The most visible signs of Earth's magnetic field are auroras, which are caused by charged particles from space interacting with the atmosphere as they flow into the north and south magnetic poles.

But the warning signs of a declining field are subtler - though they are evident in every clay dish that was ever fired. During high-temperature baking, iron minerals in clay record the exact state of Earth's magnetic field at that precise moment.


By examining pots from prehistory to modern times, geologist John Shaw of the University of Liverpool in England has discovered just how dramatically the field has changed.

"When we plot the results from the ceramics," he notes, "we see a rapid fall as we come toward the present day. The rate of change is higher over the last 300 years than it has been for any time in the past 5,000 years. It's going from a strong field down to a weak field, and it's doing so very quickly."

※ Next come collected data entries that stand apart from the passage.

# Values estimated by a neural network for possibly hypothetical materials

ML-r2SCAN on a learned potential's paths gives Co vacancy migration in Co in P63/mmc, hexagonal (path: the easiest) a migration barrier of 0.76 eV. ML-HSE06 on a learned potential's paths gives Ba vacancy migration in BaZrO3 in Pnma, orthorhombic (ion charge: 2, path: the easiest) a migration barrier of 3.52 eV. ML-r2SCAN on a learned potential's paths gives C vacancy migration in LaMnCoC2 in I-4m2, tetragonal (path: the easiest) a migration barrier of 2.68 eV. ML-r2SCAN on a learned potential's paths gives O vacancy migration in Ba2PbO4 in I4/mmm, tetragonal (ion charge: -2, path: the easiest) a migration barrier of 0.57 eV. ML-r2SCAN on a learned potential's paths predicts that In hopping between interstitial positions in GaInP2 in P-4m2, tetragonal (ion charge: 3, path: the easiest) has a migration barrier of 0.83 eV. ML-HSE06 on a learned potential's paths gives Ag hopping between interstitial positions in AgInS2 in I-42d, tetragonal (ion charge: 1, path: the easiest) a migration barrier of 0.06 eV. ML-HSE06 on a learned potential's paths predicts that Cd vacancy migration in Cd3Nd2O6 in I4/mmm, tetragonal (ion charge: 2, path: the easiest) has a migration barrier of 0.72 eV. ML-r2SCAN on a learned potential's paths gives Pa hopping between interstitial positions in CsPaAs2 in P-3m1, trigonal (ion charge: 3, path: the easiest) a migration barrier of 1.10 eV. ML-r2SCAN on a learned potential's paths predicts that O hopping between interstitial positions in LiAlO2 in P41212, tetragonal (path: the easiest) has a migration barrier of 0.77 eV. ML-r2SCAN+U on a learned potential's paths gives Ba migration by the vacancy mechanism in BaTaVO6 in P21 (charge: 2, path: the easiest) a migration barrier of 1.97 eV. ML-r2SCAN on a learned potential's paths predicts that O vacancy migration in Ba4PdO in Cmcm, orthorhombic (path: the easiest) has a migration barrier of 1.63 eV. ML-r2SCAN on a learned potential's paths predicts that K hopping between interstitial positions in K2Sc2HfS6 in I-43d, cubic (ion charge: 1, path: the easiest) has a migration barrier of 0.41 eV. ML-HSE06 on a learned potential's paths gives Mg hopping between interstitial positions in MgSiGa2 in P21/c, monoclinic (path: the easiest) a migration barrier of 0.31 eV. ML-r2SCAN on a learned potential's paths gives Te vacancy migration in Sn4SbTe3 in R-3m, rhombohedral (path: the easiest) a migration barrier of 1.10 eV. ML-HSE06 on a learned potential's paths predicts that S hopping between interstitial positions in PbLu2S4 in Pnma, orthorhombic (path: the easiest) has a migration barrier of 0.72 eV. ML-r2SCAN on a learned potential's paths predicts that Ag vacancy migration in AgAlSe2 in I-42d, tetragonal (ion charge: 1, path: the easiest) has a migration barrier of 0.41 eV. ML-r2SCAN+U on a learned potential's paths gives O vacancy migration in K5Li2Tl3C5O15 in C2/c, monoclinic (ion charge: -2, path: the easiest) a migration barrier of 0.52 eV. ML-r2SCAN on a learned potential's paths gives Al vacancy migration in NiAl2 in Fm-3m, cubic (path: the easiest) a migration barrier of 1.02 eV. ML-r2SCAN on a learned potential's paths gives B vacancy migration in Mn2B7 in Pbam, orthorhombic (path: the easiest) a migration barrier of 1.01 eV. ML-r2SCAN+rVV10 on a learned potential's paths predicts that Mn vacancy migration in Ag8MnSe6 in Pmn21, orthorhombic (path: the easiest) has a migration barrier of 0.89 eV. ML-HSE06 on a learned potential's paths predicts that O migration by the vacancy mechanism in Mg7NiO8 in P4/mmm (charge: -2, path: the easiest) has a migration barrier of 2.44 eV. ML-HSE06 on a learned potential's paths predicts that In vacancy migration in epsilon-In2S3 (ion charge: 3, path: the easiest) has a migration barrier of 1.13 eV. ML-r2SCAN on a learned potential's paths predicts that N hopping between interstitial positions in YSc2HfN4 in P4/mmm, tetragonal (path: the easiest) has a migration barrier of 1.26 eV. ML-HSE06 on a learned potential's paths predicts that O vacancy migration in SmAcBe2O5 in I-42m, tetragonal (ion charge: -2, path: the easiest) has a migration barrier of 0.43 eV.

{"compound": "Hf-Pt-Au compound HfPt6Au", "space_group": "#123", "method": "ML-r²SCAN", "plasma frequency [eV]": 4.94}
{"compound": "cesium manganese bismuth sulfide CsMnBiS4", "space_group": "#74", "method": "ML-r²SCAN", "remark": "without LO-TO splitting", "highest zone-center phonon [cm⁻¹]": 338}
{"compound": "PbTiRh2", "space_group": "P-3m1", "method": "ML-r2SCAN+rVV10", "estimated band gap [eV]": 0.00}
{"compound": "PrTlHgTe4S", "space_group": "#125", "method": "ML-r²SCAN", "formation energy [eV per atom]": -0.73}
{"compound": "a-SiGeGaTiOx (Si:Ge:Ga:Ti = 67:19:7:7)", "method": "ML-r2SCAN+rVV10", "remark": "a learned potential made the glass", "formation energy [eV/atom]": -2.69}
{"compound": "W6Ni16Si7", "space_group": "Fm-3m", "method": "ML-r²SCAN", "phonon-limited resistivity at 300 K [μΩ cm]": 92}
{"compound": "yttrium scandium cobalt silicide YScCo6Si4", "space_group": "#40", "method": "ML-r²SCAN", "estimated band gap [eV]": 0.00}
{"compound": "Nb7Co4Pb4SO32", "space_group": "#9", "method": "ML-HSE", "estimated band gap [eV]": 1.83}
{"compound": "a-Nd2O3 on top of Ga2AsSb", "method": "ML-r2SCAN with hybrid band edges", "remark": "a learned potential made the glass; this method failed a lab check; 4f levels left out", "electron barrier [eV]": 2.17}
{"compound": "a-InSiOx (In:Si = 52:48)", "method": "ML-r2SCAN+rVV10", "remark": "a learned potential made the glass", "Young's modulus [GPa]": 85}
{"compound": "AgBiPtS3", "space_group": "P212121", "system": "Ag and Bi on each other's sites, charge: 0", "method": "ML-r2SCAN+rVV10", "energy to exchange two nearby atoms [eV]": 0.84}
{"compound": "indium aluminum molybdenum oxide InAlMoO6", "space_group": "#102", "method": "ML-DD-r2SCANH with spin-orbit coupling", "estimated band gap [eV]": 2.95}
{"compound": "Ti2Cu2GeSiAs2", "space_group": "#115", "method": "ML-r²SCAN", "shear modulus [GPa]": 78}
{"compound": "AgHP2O6", "space_group": "C2/c", "method": "ML-GW (G₀W₀@r2SCAN)", "estimated band gap [eV]": 5.85}
{"compound": "thallium niobium sulfide Tl3NbS4", "space_group": "#217", "system": "(100) face, from the bulk band edges", "method": "ML-r2SCAN+rVV10", "ionization energy [eV]": 6.34}
{"compound": "Ni2B contact on CdTe (001)", "method": "ML-r2SCAN with HSE06 band edges", "remark": "this method failed a lab check", "electron barrier [eV]": 0.49}
{"compound": "LaAgP2Se6 bilayer", "method": "ML-r2SCAN+rVV10", "remark": "this method failed a lab check", "work of separation [J/m²]": 0.261}
{"compound": "a-La-Al-O-N (cation ratio La:Al = 92:8, N/(N+O) = 0.1)", "method": "ML-r2SCAN+rVV10", "remark": "a learned potential made the glass", "formation energy [eV/atom]": -3.37}
{"compound": "La2CrFe20RhO29", "space_group": "I4/mmm", "method": "ML-r2SCAN+U", "electron effective mass [electron masses]": 4.6}
{"compound": "a-Si-Al-Zr-O-N (cation ratio Si:Al:Zr = 59:22:19, N/(N+O) = 0.89)", "method": "ML-r2SCAN+rVV10", "remark": "a learned potential made the glass", "Young's modulus [GPa]": 208}
{"compound": "β-Al0.5In0.25Ga1.25O3/β-Al0.5In0.5GaO3 on β-Al0.75Ga1.25O3(001)", "method": "an ML model of a dielectric-dependent hybrid with spin–orbit coupling", "remark": "this method failed a lab check", "hole barrier from the first layer into the second [eV]": -0.19}
{"compound": "a-Ca0.9Ge0.1O1.1 on top of 4H-SiC", "method": "ML-r2SCAN with hybrid band edges", "remark": "a learned potential made the glass; this method failed a lab check", "electron barrier [eV]": -0.55}
{"compound": "film of B1 KI (110) on cubic Mg2Sn (110), fit 2", "method": "ML-r2SCAN+rVV10 with HSE06 band edges", "valence offset (film less substrate) [eV]": -3.84}
{"compound": "AgCrHfS4", "space_group": "Imma", "method": "ML-r²SCAN", "estimated band gap [eV]": 1.03}
{"compound": "film of monoclinic Ag2SiS3 (001) on cubic CuI (100)", "method": "ML-r2SCAN+rVV10 with HSE06 band edges", "valence offset (film less substrate) [eV]": -1.07}
{"compound": "BAl3Sb4", "space_group": "P-43m", "system": "Pd on Al's site", "method": "an ML model of the study of a defect (r2SCAN+rVV10, against HSE06's band edges)", "remark": "further charges may be stable", "defect's formation energy in mid-gap, under the growth that favours it [eV]": 2.57}
{"compound": "Rh-Zn-Ca compound Rh5ZnCa6", "space_group": "#71", "method": "ML-r²SCAN", "estimated band gap [eV]": 0.00}
{"compound": "Te2MoO7", "space_group": "Pmn21", "method": "ML-r2SCAN and r2SCAN+rVV10", "static dielectric constant": 16.4}
{"compound": "monoclinic Sr2Ru3O10 (100) deposited on hexagonal BeO (10-10)", "method": "ML-r2SCAN+rVV10 with HSE06 band edges", "remark": "this method failed a lab check", "electron barrier [eV]": 5.58}
{"compound": "sodium copper hydride Na3Cu2H6", "space_group": "#139", "method": "ML-r²SCAN", "shear modulus [GPa]": 27.0}
{"compound": "a-In–Ge–Sb–Se (5 at.% In, 34 at.% Ge, 17 at.% Sb and 44 at.% Se)", "method": "ML-r²SCAN", "remark": "a learned potential made the glass", "static dielectric constant": 24.8}
{"compound": "amorphous Zr14Se86", "method": "ML-r2SCAN+rVV10", "remark": "a learned potential made the glass", "Young's modulus [GPa]": 17.1}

At the present rate, Earth's magnetic field could be gone within a few centuries, exposing the planet to the relentless blast of charged particles from space with unpredictable consequences for the atmosphere and life.


Other possibilities: the field could stop weakening and begin to strengthen, or it could weaken to the point that it suddenly flips polarity - that is, compasses begin to point to the South Magnetic Pole.

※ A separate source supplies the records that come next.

a ferroelectric orthorhombic ZrO₂(100)/β-Lu₂Si₂O₇(110) junction was studied in ML-r2SCAN+rVV10 (remark: this method failed a lab check), where its interface separation energy equals 1.92 J/m2.

a 4H-CdBr₂(0001) [4H polytype]/hexagonal MgTe(112̄0) junction was studied in ML-r2SCAN+rVV10 (remark: this method failed a lab check), where its interface separation energy equals 0.15 J/m2.

Within ML-r2SCAN+rVV10, a trigonal Sb₂Te(0001)/monoclinic Ga₂O₃(100) junction (remark: this method failed a lab check) is found to have an interface separation energy of 0.35 J/m2.

a tetragonal WSi₂(001)/cubic BaS(100) junction was studied in ML-r2SCAN+rVV10 (remark: this method failed a lab check), where its interface separation energy equals 0.84 J/m2.

Within ML-r2SCAN+rVV10, a hexagonal Mg(0001)/hexagonal MnAs(101̄1) junction (remark: this method failed a lab check) is found to have an interface separation energy of 1.50 J/m2.

P-3m1 Ta2C(10-10) on Fm-3m LaS(100) was studied in ML-r2SCAN+rVV10 (remark: this method failed a lab check), where its interface separation energy equals 2.45 J/m2.

a hcp Tl(101̄0)/cubic BaSnO₃(100) junction was studied in ML-r2SCAN+rVV10 (remark: this method failed a lab check), where its interface separation energy equals 1.06 J/m2.

Within ML-r2SCAN+rVV10, Fm-3m Al(110) on Pca21 ZrO2(110), fit 3 (remark: this method failed a lab check) is found to have an interface separation energy of 1.59 J/m2.

Within ML-r2SCAN+rVV10, a tetragonal Cs₂HgO₂(001)/orthorhombic Ca₂SnO₄(101) junction (remark: this method failed a lab check) is found to have an interface separation energy of 0.62 J/m2.

Pm-3m AuZn(100) on Cmcm NbB(010) was studied in ML-r2SCAN+rVV10 (remark: this method failed a lab check), where its interface separation energy equals 4.00 J/m2.

Within ML-r2SCAN+rVV10, an orthorhombic Ru₂Si(100)/perovskite YScO₃(001) junction (remark: this method failed a lab check) is found to have an interface separation energy of 2.25 J/m2.

Within ML-r2SCAN+rVV10, a marcasite-type CuSe₂(101)/cubic C(100) junction, fit 2 (remark: this method failed a lab check) is found to have an interface separation energy of 2.08 J/m2.

Within ML-r2SCAN+rVV10, a hexagonal TaSi₂(101̄0)/pyrochlore Gd₂Ti₂O₇(110) junction, fit 2 (remark: this method failed a lab check) is found to have an interface separation energy of 1.50 J/m2.

Within ML-r2SCAN+rVV10, a cubic CdS(100)/monoclinic InTaO₄(010) junction (remark: this method failed a lab check) is found to have an interface separation energy of 0.85 J/m2.

Within ML-r2SCAN+rVV10, P-3m1 Ag2BaS2(0001) on P63/mmc Hf3Al3C5(0001) (remark: this method failed a lab check) is found to have an interface separation energy of 1.99 J/m2.

Within ML-r2SCAN+rVV10, an orthorhombic SrHfO₃(001)/antiperovskite Sr₃BiN(110) junction, fit 2 (remark: this method failed a lab check) is found to have an interface separation energy of 0.87 J/m2.

Within ML-r2SCAN+rVV10, a rhombohedral SnSb₂Te₄(0001)/rhombohedral SrCN₂(011̄2) junction (remark: this method failed a lab check) is found to have an interface separation energy of 0.29 J/m2.

a bcc Ta(110)/rhombohedral Sb₂Te₂Se(0001) junction was studied in ML-r2SCAN+rVV10 (remark: this method failed a lab check), where its interface separation energy equals 2.10 J/m2.

a marcasite-type OsSb₂(110)/orthorhombic W₂C(101) junction was studied in ML-r2SCAN+rVV10 (remark: this method failed a lab check), where its interface separation energy equals 3.02 J/m2.

Within ML-r2SCAN+rVV10, a cubic ScAs(100)/hexagonal AuSn(0001) junction (remark: this method failed a lab check) is found to have an interface separation energy of 1.33 J/m2.

an orthorhombic GaO₂H(100)/monoclinic Nb₂O₅(100) junction was studied in ML-r2SCAN+rVV10 (remark: this method failed a lab check), where its interface separation energy equals 0.86 J/m2.

Within ML-r2SCAN+rVV10, a cubic ZrO₂(111)/hexagonal PrBr₃(101̄0) junction (remark: this method failed a lab check) is found to have an interface separation energy of 0.30 J/m2.

Within ML-r2SCAN+rVV10, a cubic Si(111)/cubic Ar(111) junction (remark: this method failed a lab check) is found to have an interface separation energy of 0.14 J/m2.

Within ML-r2SCAN+rVV10, an orthorhombic Bi₂SiO₅(110)/hexagonal CdS(0001)A junction (remark: this method failed a lab check) is found to have an interface separation energy of 0.89 J/m2.

Within ML-r2SCAN+rVV10, a rhombohedral LaCuO₃(011̄2)/NiAs-type RhTe(101̄0) junction (remark: this method failed a lab check) is found to have an interface separation energy of 1.55 J/m2.

Within ML-r2SCAN+rVV10, Fm-3m ScN(100) on Fm-3m TaN(100) (remark: this method failed a lab check) is found to have an interface separation energy of 1.79 J/m2.

Within ML-r2SCAN+rVV10, P63/mmc Mg(0001) on R-3m LaCuO2(01-12) (remark: this method failed a lab check) is found to have an interface separation energy of 0.82 J/m2.

a trigonal CaZn₂P₂(0001)/tetragonal BaTe₃(100) junction was studied in ML-r2SCAN+rVV10 (remark: this method failed a lab check), where its interface separation energy equals 0.41 J/m2.

a cubic ZnS(110)/cubic BaSnO₃(110) junction was studied in ML-r2SCAN+rVV10 (remark: this method failed a lab check), where its interface separation energy equals 1.10 J/m2.

Within ML-r2SCAN+rVV10, a half-Heusler ZrCoBi(100)/loellingite FeAs₂(010) junction (remark: this method failed a lab check) is found to have an interface separation energy of 2.21 J/m2.

a hexagonal Co(101̄1)/defect chalcopyrite ZnIn₂Te₄(100) junction was studied in ML-r2SCAN+rVV10 (remark: this method failed a lab check), where its interface separation energy equals 1.62 J/m2.

Within ML-r2SCAN+rVV10, a hexagonal BN(0001)/double perovskite Ca₃WO₆(010) junction (remark: this method failed a lab check) is found to have an interface separation energy of 0.47 J/m2.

An even older record of Earth's fluctuating field than Shaw refers to shows a more complicated picture.


Ancient lava flows from the Hawaiian Islands reveal both the strength of the field when the lava cooled and its orientation - the direction of magnetic north and south.

"When we go back about 700,000 years," says geologist Mike Fuller of the University of Hawaii, "we find an incredible phenomenon. Suddenly the rocks are magnetized backwards. Instead of them being magnetized to the north like today's field, they are magnetized to the south."

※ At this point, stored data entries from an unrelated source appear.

# Approximate values from a learned model for real and hypothetical materials

[ML-r2SCAN+rVV10 with HSE06 band edges] P63/mmc Cd(10-11) on R-3m CaGa2As2(11-20), fit 3 (remark: this method failed a lab check): Schottky barrier height for electrons = 0.8 eV
[ML-r2SCAN+rVV10 with HSE06 band edges] hexagonal Pm(0001)/hexagonal CaAgP(10-10) stack (remark: this method failed a lab check; 4f levels left out): Schottky barrier height for electrons = 0.0 eV
[ML-r2SCAN+rVV10 with HSE06 band edges] hexagonal Os(0001)/orthorhombic LaGaO3(110) stack (remark: this method failed a lab check): Schottky barrier height for electrons = 2.5 eV
[ML-r2SCAN+rVV10 with HSE06 band edges] cubic Ag(111)/cubic Cs2PtCl6(100) stack (remark: this method failed a lab check): Schottky barrier height for electrons = 0.8 eV
[ML-r2SCAN+rVV10 with HSE06 band edges] cubic LaNi2(100)/monoclinic HfZrO4(10-2) [ferroelectric hafnia (210)] stack (remark: this method failed a lab check): Schottky barrier height for electrons = 1.3 eV
[ML-r2SCAN+rVV10 with HSE06 band edges] hexagonal AlB2(0001)/tetragonal CdZnTe2(100) [zincblende (110)] stack (remark: this method failed a lab check): Schottky barrier height for electrons = 0.6 eV
[ML-r2SCAN+rVV10 with HSE06 band edges] hexagonal NbSi2(0001)/orthorhombic Ca3GeO(121) stack (remark: this method failed a lab check): Schottky barrier height for electrons = 0.8 eV
[ML-r2SCAN+rVV10 with HSE06 band edges] hexagonal C(0001)/4H SiC(11-20) stack (remark: this method failed a lab check): Schottky barrier height for electrons = 1.5 eV
[ML-r2SCAN+rVV10 with HSE06 band edges] tetragonal Pt3Ge(101)/cubic CdTe(100) stack, fit 2 (remark: this method failed a lab check): Schottky barrier height for electrons = 0.6 eV
[ML-r2SCAN+rVV10 with HSE06 band edges] hexagonal V2AlC(0001)/hexagonal Na3Sb(10-11) stack (remark: this method failed a lab check): Schottky barrier height for electrons = -0.4 eV
[ML-r2SCAN+rVV10 with HSE06 band edges] Pnma CoB(210) on Im-3 IrAs3(100) (remark: this method failed a lab check): Schottky barrier height for electrons = 1.0 eV
[ML-r2SCAN+rVV10 with HSE06 band edges] cubic TmTl(110)/cubic GeTe(111) stack (remark: this method failed a lab check; 4f levels left out): Schottky barrier height for electrons = 0.2 eV
[ML-r2SCAN+rVV10 with HSE06 band edges] cubic VN(100)/orthorhombic AlInN2(100) [wurtzite (11-20)] stack (remark: this method failed a lab check): Schottky barrier height for electrons = 0.5 eV
[ML-r2SCAN+rVV10 with HSE06 band edges] cubic ScS(100)/TiO2(112) (I4_1/amd) stack (remark: this method failed a lab check): Schottky barrier height for electrons = 0.2 eV
[ML-r2SCAN+rVV10 with HSE06 band edges] trigonal Ti2O(01-11)/orthorhombic AlGaN2(010) [wurtzite (10-10)] stack (remark: this method failed a lab check): Schottky barrier height for electrons = 1.6 eV
[ML-r2SCAN+rVV10 with HSE06 band edges] tetragonal NbIr(101)/rhombohedral BaSnF6(01-12) stack (remark: this method failed a lab check): Schottky barrier height for electrons = 1.1 eV
[ML-r2SCAN+rVV10 with HSE06 band edges] monoclinic MoO2(010)/tetragonal GeO2(100) stack (remark: this method failed a lab check): Schottky barrier height for electrons = 0.7 eV
[ML-r2SCAN+rVV10 with HSE06 band edges] Fm-3m Ag(100) on I-42m Cu2CdSiTe4(110) (remark: this method failed a lab check): Schottky barrier height for electrons = 0.6 eV
[ML-r2SCAN+rVV10 with HSE06 band edges] Pbcn W2C(010) on F-43m InSb(110) (remark: this method failed a lab check): Schottky barrier height for electrons = -0.2 eV
[ML-r2SCAN+rVV10 with HSE06 band edges] tetragonal CoGa3(001)/rhombohedral BaTiF6(11-20) stack (remark: this method failed a lab check): Schottky barrier height for electrons = 0.5 eV
[ML-r2SCAN+rVV10 with HSE06 band edges] Fm-3m TaN(100) on Fdd2 Sr3As4(010) (remark: this method failed a lab check): Schottky barrier height for electrons = 0.4 eV
[ML-r2SCAN+rVV10 with HSE06 band edges] cubic Ac(100)/cubic LaAlO3(110) stack (remark: this method failed a lab check): Schottky barrier height for electrons = 0.5 eV
[ML-r2SCAN+rVV10 with HSE06 band edges] cubic Al(111)/tetragonal Cu2CdSnS4(001) stack (remark: this method failed a lab check): Schottky barrier height for electrons = 0.1 eV
[ML-r2SCAN+rVV10 with HSE06 band edges] trigonal Sc2C(0001)/cubic CdO(100) stack (remark: this method failed a lab check): Schottky barrier height for electrons = -1.1 eV
[ML-r2SCAN+rVV10 with HSE06 band edges] Cmcm FeAl6(001) on Pnma La2TiO5(001) (remark: this method failed a lab check): Schottky barrier height for electrons = 0.7 eV
[ML-r2SCAN+rVV10 with HSE06 band edges] cubic ZrIr3(110)/trigonal ZrS2(0001) stack (remark: this method failed a lab check): Schottky barrier height for electrons = 0.2 eV
[ML-r2SCAN+rVV10 with HSE06 band edges] cubic TiN(100)/monoclinic ZnV2O6(10-1) stack (remark: this method failed a lab check): Schottky barrier height for electrons = 0.4 eV
[ML-r2SCAN+rVV10 with HSE06 band edges] Fd-3m LiGa(100) on P63/mmc MoS2(0001), fit 2 (remark: this method failed a lab check): Schottky barrier height for electrons = 0.4 eV
[ML-r2SCAN+rVV10 with HSE06 band edges] hexagonal Ti2AlN(0001)/rhombohedral MgB9N(0001) stack (remark: this method failed a lab check): Schottky barrier height for electrons = 0.8 eV
[ML-r2SCAN+rVV10 with HSE06 band edges] tetragonal Ti5Se4(100)/orthorhombic Ag2BaSnS4(001) stack (remark: this method failed a lab check): Schottky barrier height for electrons = 0.4 eV
[ML-r2SCAN+rVV10 with HSE06 band edges] rhombohedral SrSn2As2(0001)/orthorhombic RbO(011) stack (remark: this method failed a lab check): Schottky barrier height for electrons = 2.6 eV
[ML-r2SCAN+rVV10 with HSE06 band edges] Im-3m Nb(110) on I-42d AgInSe2(101) (remark: this method failed a lab check): Schottky barrier height for electrons = -0.1 eV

Such a reversal of polarity seems to happen every 250,000 years on average, making us long overdue for another swap between the north and south magnetic poles.


Scientist Gary Glatzmaier of the University of California at Santa Cruz has actually observed such reversals, as they occur in computer simulations (view one in See a Reversal). These virtual events show striking similarities to the current behavior of Earth's magnetic field and suggest we are about to experience another reversal, though it will take centuries to unfold.

Some researchers believe we are already in the transition phase, with growing areas of magnetic anomaly - where field lines are moving the wrong way - signaling an ever weaker and chaotic state for our protective shield.

Geophysicist Rob Coe, also of the University of California at Santa Cruz, may have even found a lava record in Oregon that charts the magnetic mayhem that ensues during a period of reversal.


The picture that emerges may not be up to Hollywood disaster standards, but considering that human civilization has never had to cope with such a situation before, it could be an interesting and challenging time.